IDEAS/Background & Usecases/Use Cases

IDE@S Use Cases for cross-organisational data exchange

Use case - µCT

A consortium of 13 departments from three universities in Graz has been formed to steer the collective use of an X-ray micro-computer tomograph (µCT). This device will be used above all for basic scientific research, especially for Dynamic Computed Tomography (DCT). Research fields where this can be employed include kidney stones, fibril angle of paper fibre, polymorph structures in pills or the development of textures in metals, among others. In combination with an environmental chamber (i.e. a container that enables to control environmental conditions) the µCT will allow to study the effect of air humidity on the pore structure of paper, the setting process of concrete, or corrosion in alloy seams. An overarching goal of this interdisciplinary collaboration is to put efficient data analysis processes in place, which will require regular meetings with the users. The different expertise and know-how gathered by the research groups in "slicing" or sectioning of the materials employed will allow to gain new insight in this procedure and the related analysis of the images obtained.

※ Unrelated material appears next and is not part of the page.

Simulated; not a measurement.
{"formula": "PrNi4Cd", "space_group": "F-43m", "property": "phonon-limited electrical resistivity", "method": {"name": "An attempt at harmonic phonons and their coupling to the electrons by linear response in r²SCAN, without spin–orbit coupling, and then at the Boltzmann equation, whose result our own script scales to the converged plasma energy", "program": "our DFT code", "known_error": "In our tests it gave 0.35 to 1.6 times the measured resistivities of 37 compounds, and typically 0.85 times, but no crystal in those tests has 4f moments."}, "notes": ["Spin fluctuations are left out, and if they are strong here they would add to the resistivity. The 4f moments of Pr, which would scatter the carriers too, are left out.", "The remaining notes are on the crystal's structure and ground state.", "Pr is calculated as trivalent, with its 4f electrons held in the core, so their moment and levels are left out. Its PAW file is pslibrary's, regenerated with an added f projector that was set by agreement with VASP."], "caution": "Some of these results are doubtful; see the notes after them.", "values": {"resistivity_300K_microohm_cm": null}, "structure": {"cell": {"a": 7.092}, "sites": [["Pr", "4a", 0, 0, 0], ["Ni", "16e", 0.6232, 0.6232, 0.6232], ["Cd", "4c", 0.25, 0.25, 0.25]], "relaxed_in": "r²SCAN", "starting_structure": "a calculated one from the Materials Project"}, "ground_state": {"method": "r²SCAN", "program": "our DFT code", "energy_above_hull_meV_per_atom": 12, "magnetic_order_without_4f_moments": "ferromagnetic"}, "notes_on_the_results": {"notes": ["No value is given. The ground state has moments, which a run in PBEsol didn't keep, and this calculation is of the crystal without them.", "The run's numbers follow all the same. They may be far off.", "Our DFT code relaxed the crystal again in r²SCAN, where its volume is 0.2% smaller. Linear response gave its harmonic phonons and their coupling to the electrons, on a mesh that stands for a supercell 12 Å wide. The electrons' smearing of 0.4 eV, with which the phonons were calculated, can hide a weak charge-density wave. For the sums over the Fermi surface, the phonons and their coupling were interpolated onto a much denser mesh.", "By the Boltzmann equation, phonons give a perfect crystal 14.7 μΩ cm at 300 K.", "Carriers, in r²SCAN: a plasma energy of 3.49 eV, 0.67 states per eV per atom at the Fermi level, and a root mean square speed of 0.32 × 10⁶ m/s.", "Scattering: λ = 0.14, and λ_tr = 0.16 with each collision counted by how much it turns the current. Half of λ_tr comes from phonons under 18.0 meV. The lifetime, by Drude's formula, is 27.4 fs.", "In μΩ cm, the resistivity is 1207 λ_tr over the square of the plasma energy in eV, times 0.96 for how fully 300 K excites the phonons, and times 0.98 for the rest: the current favours the states that scatter least, and the bands change within kT of the Fermi level. With only the temperature and the phonons' excitation changed, as in Ziman's formula, it rises by 0.362% per K at 300 K, and falls to 2.22 μΩ cm at 77 K, where that formula errs high. Half of the resistivity at 77 K comes from phonons under 17.2 meV.", "The mean free path, weighted by the current, is 9.66 nm. A square wire 8 nm wide along an edge of the cubic cell would have 35.0 μΩ cm, if its walls scatter every electron diffusely. Wires in other directions may differ: in our two tests on cubic metals, they gave up to 7% more in NiAl, and about twice as much in ReO₃.", "By Drude's formula, the resistivity is scaled from the plasma energy on the Fermi surface's mesh to the converged one. The mean free path isn't scaled, and its change with the mesh isn't given. With an eighth of the points on the mesh for the Fermi surface, the resistivity comes out 2% lower, and the wire's differs by 1%. The full mesh's density of states is within 3% of the converged one. The phonons' own mesh wasn't refined. At q = (0.5, 0.5, 0.5) in the reciprocal axes of the cell that is given, where a distortion would double the primitive cell, the phonons are merely interpolated, so an instability there could be missed.", "The remaining notes are on the crystal's structure and ground state.", "DFT often gives a metal weak moments, outside its 4f shells, that the real one lacks, so this one's may not be real. In the real crystal, ordered 4f spins can induce such weak moments, and set their order."]}, "run_times": {"this_property": ["Our DFT code, r²SCAN single point, 2 runs (6 atoms): 6 s (5×5×5 k-mesh) and 11 s (1,024 k-points) on 4 vCPUs (Intel Xeon).", "Our DFT code, r²SCAN relaxation (6 atoms, 432 k-points, 4 steps): 10 s on 4 vCPUs (Intel Xeon).", "Our DFT code, r²SCAN DFPT electron–phonon coupling with its ground state, Boltzmann resistivity and Eliashberg equations (6 atoms, 432 k-points, 16-point q-mesh, 8,192-point fine k- and q-mesh): 28 min on 16 vCPUs (Intel Xeon).", "Together these used 7.5 vCPU-hours."]}}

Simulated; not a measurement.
{"formula": "MgNbPd2", "space_group": "P4/mmm", "property": "optical response and colour of a metal", "method": {"name": "r²SCAN", "program": "dft", "known_error": "In our tests on 21 metals, its reflectance near 633 nm missed the measured one by 4 percentage points in the median, but by 19 to 28 in copper, TiN and AuAl₂, and in an earlier test by 38 in VN."}, "notes": ["The spectrum is that of independent particles, without local fields or spin–orbit coupling. The free electrons' damping isn't calculated, but taken as 0.1 eV. The transitions between bands are smeared by 0.1 eV, and their lifetimes, which would smooth peaks and dips, are left out.", "A reflectance is a flat surface's at normal incidence, and the colour is that of its mirror reflection in daylight. They and ε are means over polarisations. The film is free-standing and has that mean ε, and the sunlight is AM1.5G. The sphere is far smaller than the wavelength, and a value for a range is a mean over photon energy. The dip is the lowest clear local minimum from 390 to 750 nm, and its place is only rough.", "The lowest plasmon is taken as the first energy at which ε₁ rises through zero with an ε₂ under 2, or under 5 if that zero is sharp. The strongest peak of energy loss can lie far higher. Over 8 eV ε₁ often grazes zero, so the plasmon can be many eV wide, and another zero could have counted. Its energy hasn't been tested against measurement."], "values": {"unscreened_plasma_energy_of_free_electrons_eV": 5.32, "least_unscreened_plasma_energy_over_polarisations_eV": 4.78, "polarisation_of_plasmon_and_onset": "across c", "lowest_plasmon_eV": 10.54, "interband_onset_eV": null, "reflectance_percent": {"450 nm": 46, "550 nm": 61, "633 nm": 64, "650 nm": 64}, "permittivity_at_633_nm": {"ε1": -9.2, "ε2": 19}, "dip_in_reflectance": {"wavelength_nm": 440, "reflectance_percent": 45}, "interband_ε2": {"0.5 eV": 58, "0.75 eV": 50, "1 eV": 45, "1.25 eV": 39, "1.5 eV": 28, "2 eV": 18, "3 eV": 13, "5 eV": 9.0}, "plasmonic_quality_−ε1/ε2_at_633_nm": 0.47, "colour_CIELAB": {"L*": 82, "a*": -1, "b*": 13, "C*": 13}, "sunlight_absorbed_by_an_opaque_piece_percent": 35, "daylight_through_a_10_nm_film_percent": 27, "width_of_hyperbolic_range_eV": 0.0, "absorption_of_a_small_sphere_in_water_um2_per_um3": {"400 to 700 nm": 18, "700 to 1350 nm": 4.0}, "mean_interband_ε2_from_800_to_2500_nm": 43}, "structure": {"cell": {"a": 2.894, "c": 7.557}, "sites": [["Mg", "1a", 0, 0, 0], ["Nb", "1b", 0, 0, 0.5], ["Pd", "2h", 0.5, 0.5, 0.2418]], "relaxed_in": "r²SCAN", "starting_structure": "a calculated one from the Alexandria database"}, "ground_state": {"method": "r²SCAN", "program": "dft", "energy_above_hull_meV_per_atom": 40, "magnetic_order": "none"}, "notes_on_the_results": {"notes": ["The free electrons' plasma energy is 5.32 eV (5.6 across c and 4.8 along c). The plasmon is given for light polarised across c, where the crystal conducts best. With the transitions between bands, the lowest plasmon lies at 10.54 eV, where that polarisation's ε₁ rises through zero and ε₂, with the free electrons' part, is 1.7.", "Up to 8 eV, the mean ε₂ of the transitions between bands has a local peak of 15 at 3.2 eV. For light polarised across c, the ε₂ of the transitions between bands is already over 1 at 0.3 eV, the lowest energy that is looked at, so no onset is given. A clear window, in which it stays under 1 just above the plasmon, is looked for only where the plasmon lies under 5 eV.", "Between 0.5 and 5 eV, a small sphere of it in water absorbs with its most prominent peak at 2.62 eV, where its cross-section for each volume is 25 μm² per μm³ and ε is −2.0 + 8.6i. By 5 eV that cross-section has risen further, to 59. The sphere's plasmon needs ε₁ near −3.5 and a small ε₂.", "From 2.74 eV to 3.30 eV, ε₁ is negative for one polarisation and positive for another, and that is the widest of several such stretches. But to count as hyperbolic it has to be larger in size than ε₂ in both, and no such range is 0.05 eV wide. Within that stretch it comes nearest at 3.21 eV, where ε is −2.6 + 15i across c and 2.9 + 16i along c."]}, "run_times": {"this_property": ["r²SCAN single point with independent-particle optics (4 atoms, 968 k-points, 484-point k-mesh for the optics, 66 bands, k·p interpolation between the k-points): 39 s on 4 vCPUs (AMD EPYC)."]}}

To enable the management and exchange of raw- and metadata, as well as to simplify workflows and data archiving in all research fields, the consortium will start a data management platform accessible via website. The open source software used will require regular updates and long-term support from the development team for authentication, data exchange upon request, structured storage of digital objects using the Oxford Common File Layout (OCFL) specification, different file formats and update automation. Currently the security strategy and guidelines are under development. The main data storage facility will be provided by one of the participating departments to allow the data management software to be installed and enable the connection to other devices.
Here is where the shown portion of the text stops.